Problem requirements
In the forum thread about backing up M365 into an on-premises Commvault environment, which LTS releases does the poster give as the ones being targeted?

BEGIN Extracted text

Solved

Backup M365 into existing CommVault on premises environment.


Badge +1

Good Morning

We are in the investigation stage for backing up M365/O365 into our existing Commvault on premises environment.

I’ve read through CommVault Doc (Applications -> Office 365 -> Exchange Online) but still have a lot of questions.

 

First, is there a diagram out there that shows the architecture of M365 backup to on-prem? A picture is worth 1,000 words. This is my basic understanding, but a real diagram would be helpful: M365- > Access Nodes -> Media Agents -> Storage

 

Second, is there a particular CommVault version that we should be on? “Get on the latest version” isn’t necessarily a good answer. What version has features, improvement, bug fixes, performance that I should be aware of? Targeting LTS releases only (ie 20, 24, or 28).

 

Third, how integral is Content Indexing? We don’t currently do any Content Indexing for our environment. We found the amount of space and time it would take to index traditional server/filesystem backups doesn’t come close to the benefits we’d get from it.

END Extracted text
BEGIN Data

Computed values

r2SCAN meta-GGA run on CuSnO2 [I4mm] finished: density of states within about 0.2 eV of the Fermi level = 0.537 states/eV per atom, mean Fermi velocity = 3.124 10⁵ m/s
DFT (PBE) run on K4SnS4 [P-43m] finished: lattice constant a = 6.579 Å, density = 2.352 g/cm³, mean distance to the nearest neighbour = 2.793 Å, shortest distance from Sn to its first shell of neighbours = 2.433 Å, longest distance from Sn to its first shell of neighbours = 2.433 Å
rev-vdW-DF2 run on GeSb2S4, 2D sheet, using the GeSb2Se4 cell parameters (remark: doubtful) finished: density of states within about 0.2 eV of the Fermi level = 0.145 states/eV per atom
DFT (PBE) run on ZrN2 [Fm-3m], at 6 GPa finished: volume = 11.6 Å³/atom
DFT-LDA run on AlN, using the GaN cell parameters finished: computed smallest direct gap = 3.782 eV [experimental value: unstrained AlN (P63mc): band gap = 6.3 eV (direct)]
DFT (PBE) run on NiSi2 [Fm-3m], at 4.5 GPa finished: density of states within about 0.2 eV of the Fermi level = 0.292 states/eV per atom, mean Fermi velocity = 6.727 10⁵ m/s
PBE+rVV10L run on CdCl2-type CoCl2, uniaxial [11-20] strain of -1.6% finished: largest spin moment on one atom = 2.520 μB [experimental value: unstrained CoCl2 (R-3m): ordered moment = 3 μB (for Co, neutron diffraction)]
SevenNet-l3i5 (machine-learned potential) run on CaSb2TiS6 [R3] finished: bulk modulus = 27 GPa
PET-OMat-S (machine-learned potential) run on HfSn3O8 [Pmmm], +3% biaxial strain in the (010) plane finished: energy relative to the unstrained cell = 30.96 meV/atom, mean in-plane stress, positive in tension = 12.23 GPa
DFT (PBE) run on Ga2AlP3 [Imm2], under +4.5% shear between [001] and [100] finished: lowest optical phonon at the zone centre (negative if imaginary) = 100.8 cm⁻¹, mean electronic relative permittivity = 9.760
r2SCAN meta-GGA run on PbSc4Te7 [P-3m1] finished: hole mass (harmonic mean over directions) = 0.443 m_e
PET-OMat-S (machine-learned potential) run on ZrSi3C2Ge2 [P3m1] (remark: without LO-TO splitting) finished: highest zone-center phonon = 709 cm-1
MACE-MPA-0 (machine-learned potential) run on Ga2O3 [P-3m1] finished: volume = 11.4 Å³/atom [experimental value: Ga2O3 (C2/m): volume = 10.44 Å³/atom (273 K, diffraction)]
DFT (PBEsol) run on TiGeO4 [P2_1/c] finished: electron effective mass = 1.12 m_e
GFN1-xTB (tight binding) run on ordered MoS0.25Se1.75 [Pm], (001) in-plane biaxial strain of +1.5% (remark: doubtful: it relaxed to a cell whose proportions differ from the given one's by over 8%) finished: hole mass (harmonic mean over directions) = 1.234 m_e, energy relative to the unstrained cell = 4.366 meV/atom, mean in-plane stress, positive in tension = 2.266 GPa
DFT (PBEsol) run on rock-salt LiCl finished: mean electronic relative permittivity = 3.073, long-wavelength refractive index (mean over directions) = 1.753, birefringence (extraordinary less ordinary index) = 0.000 [experimental value: electronic permittivity = 2.78, refractive index = 1.662 (at 589 nm, 298 K)]
r2SCAN meta-GGA run on Sr2Mn2O5 [Pbam], +1.5% biaxial strain in (010), no Poisson relaxation (remark: not the ground state) finished: largest spin moment on one atom = 3.657 μB, energy relative to the unstrained cell = 4.734 meV/atom, mean in-plane stress, positive in tension = 4.272 GPa [experimental value: Sr2Mn2O5 (Pbam): ordered moment = 3.44 μB (for Mn, at 20 K, by neutron diffraction, on a powder)]
HSE06@PBE run on Mo2SSe2Te [P21/m], -1.2% biaxial strain in the (001) plane finished: computed smallest direct gap = 1.655 eV
MS2 run on Sn5SiGe6 [P3m1] finished: computed band gap = 0.00 eV
revPBE run on Li2MgPb [Fm-3m] finished: computed band gap = 0.00 eV
DFT (PBE) run on Al, (110) in-plane biaxial strain of -1.2% finished: density of states at the Fermi level = 0.404 states/eV per atom, mean Fermi velocity = 14.34 10⁵ m/s, energy relative to the unstrained cell = 0.713 meV/atom, mean in-plane stress, positive in tension = -1.067 GPa
WC run on Sc5InN6 [C2/m], -1% biaxial strain in the (100) plane finished: energy relative to the unstrained cell = 3.291 meV/atom, mean in-plane stress, positive in tension = -4.651 GPa
PET-OMat-S (machine-learned potential) run on TaNbO5 [Pmn21], +3% biaxial strain in the (001) plane finished: volume = 14.9 Å³/atom
DFT (PBE) run on CuPt-ordered In0.5Ga0.5Sb [R3m], uniaxial [0001] strain of -1.2% finished: energy relative to the unstrained cell = 1.075 meV/atom, uniaxial stress, positive in tension = -0.828 GPa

cubic BaZrO₃, neutral V_Ba center, 40-atom simulation cell, with respect to the elemental phases by DFT (PBE) (remark: doubtful: it includes the strain energy of another functional's geometry) -> defect formation energy 8.12 eV
ordered GaTe₀.₅Se₀.₅ (space group P6₃mc), neutral Se_Te center, 32-atom simulation cell, with respect to the elemental phases by DFT-LDA (remark: doubtful: it includes the strain energy of another functional's geometry) -> defect formation energy -0.48 eV
ScZnInO4 (space group R3m), neutral In-on-Sc antisite, under +3% of biaxial strain in the (0001) plane, 28-atom cell, from the pure elements by DFT (PBEsol) -> defect formation energy 4.79 eV
AgCuAl (space group P3m1), neutral V_Al center, 27-atom simulation cell, with respect to the elemental phases by PET-MAD-S 1.6 (machine-learned potential) -> defect formation energy 0.97 eV
ordered Sn₀.₂Si₀.₃Ge₀.₅ (space group Cm), neutral V_Sn center, 30-atom simulation cell, with respect to the elemental phases by r²SCAN+rVV10 (remark: doubtful) -> defect formation energy 2.67 eV
ordered Si₀.₅Ge₀.₃₇₅Sn₀.₁₂₅ (space group P3m1), neutral V_Si center (next to 1 Ge and 3 Si), 32-atom simulation cell, with respect to the elemental phases by DFT (PBEsol) -> defect formation energy 0.62 eV
ordered Hf₀.₅Ti₀.₅O₂ (space group Cm), neutral V_Hf center (site 2 of 2), 36-atom simulation cell, with respect to the elemental phases by DFT (PBE) (remark: doubtful) -> defect formation energy 16.68 eV
ordered Hf₀.₅Ti₀.₅Si₂ (space group P2/c), neutral V_Ti center, 24-atom simulation cell, with respect to the elemental phases by r²SCAN+rVV10 (remark: doubtful: it includes the strain energy of another functional's geometry) -> defect formation energy 4.37 eV
CdHgSSe (space group R3m), neutral Hg_Cd center, 28-atom simulation cell, with respect to the elemental phases by PET-OMAD-S (machine-learned potential) -> defect formation energy 0.84 eV
γ-GaSe (space group R3m), neutral V_Se center (site 1 of 2), -1.5% biaxial (0001) strain, 28-atom supercell, Se-rich conditions by DFT-LDA (remark: doubtful: it includes the strain energy of another functional's geometry) -> defect formation energy 2.74 eV
TaSTe (space group I4̄m2), neutral V_Ta center, 24-atom simulation cell, with respect to the elemental phases by DFT (r2SCAN) -> defect formation energy 2.07 eV
YAl₂N₃ (space group Cmc2₁), neutral V_N center (3-fold site), 36-atom simulation cell, with respect to the elemental phases by DFT (PBEsol) -> defect formation energy 4.64 eV
Ge3Si3N8 (space group P-6), neutral N vacancy (next to 2 Ge and 1 Si), 28-atom cell, from the pure elements by PET-OMat-S (machine-learned potential) -> defect formation energy 2.77 eV
ZnSiO₃ (space group P1̄), neutral Cuᵢ center, 30-atom simulation cell, with respect to the elemental phases by DFT (PBEsol) -> defect formation energy 3.55 eV
GeSiO4 (space group Cmmm), neutral Si vacancy, 24-atom cell, from the pure elements by r²SCAN+rVV10 -> defect formation energy 15.36 eV
CoAg2Cu (space group Cm), neutral Cu vacancy (next to 5 Ag, 2 Co and 5 Cu), 24-atom cell, from the pure elements by DFT (PBEsol) -> defect formation energy 1.12 eV
In₃GaP₂As₂ (space group Pmm2), neutral In_P center (next to 2 Ga and 2 In), 32-atom simulation cell, with respect to the elemental phases by DFT (PBE) (remark: doubtful: it includes the strain energy of another functional's geometry) -> defect formation energy 2.35 eV
InGaO₃ (space group P6₃/mmc), neutral In_Ga center, 30-atom simulation cell, with respect to the elemental phases by DFT (PBE) -> defect formation energy 1.06 eV
HfZrO₃Te, neutral V_Zr center in a sheet, 24-atom simulation cell, with respect to the elemental phases by WC (remark: doubtful: it includes the strain energy of another functional's geometry) -> defect formation energy 3.84 eV
ZrSnSe₄ (space group C2/m), neutral V_Zr center, 36-atom simulation cell, with respect to the elemental phases by PET-MAD-S 1.6 (machine-learned potential) (remark: doubtful: it includes the strain energy of another functional's geometry) -> defect formation energy 8.74 eV
Hf₈C₃N₅ (space group P1̄), neutral C_N center (site 3 of 3), 32-atom simulation cell, with respect to the elemental phases by DFT (r2SCAN) -> defect formation energy 2.02 eV
TaNb3C4 (space group P-6m2), neutral Ta-on-Nb antisite (site 2 of 2), 32-atom cell, from the pure elements by PET-OMat-S (machine-learned potential) -> defect formation energy -0.15 eV
InGaAl2O6 (space group P1), neutral F interstitial, 30-atom cell, from the pure elements by DFT (r2SCAN) -> defect formation energy -0.24 eV
ordered TiSi₀.₈₇₅Ge₀.₁₂₅ (space group P2/m), neutral V_Si center (site 1 of 5), 32-atom simulation cell, with respect to the elemental phases by PET-OMat-S (machine-learned potential) -> defect formation energy 1.96 eV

END Data

Solution to this task
20, 24, or 28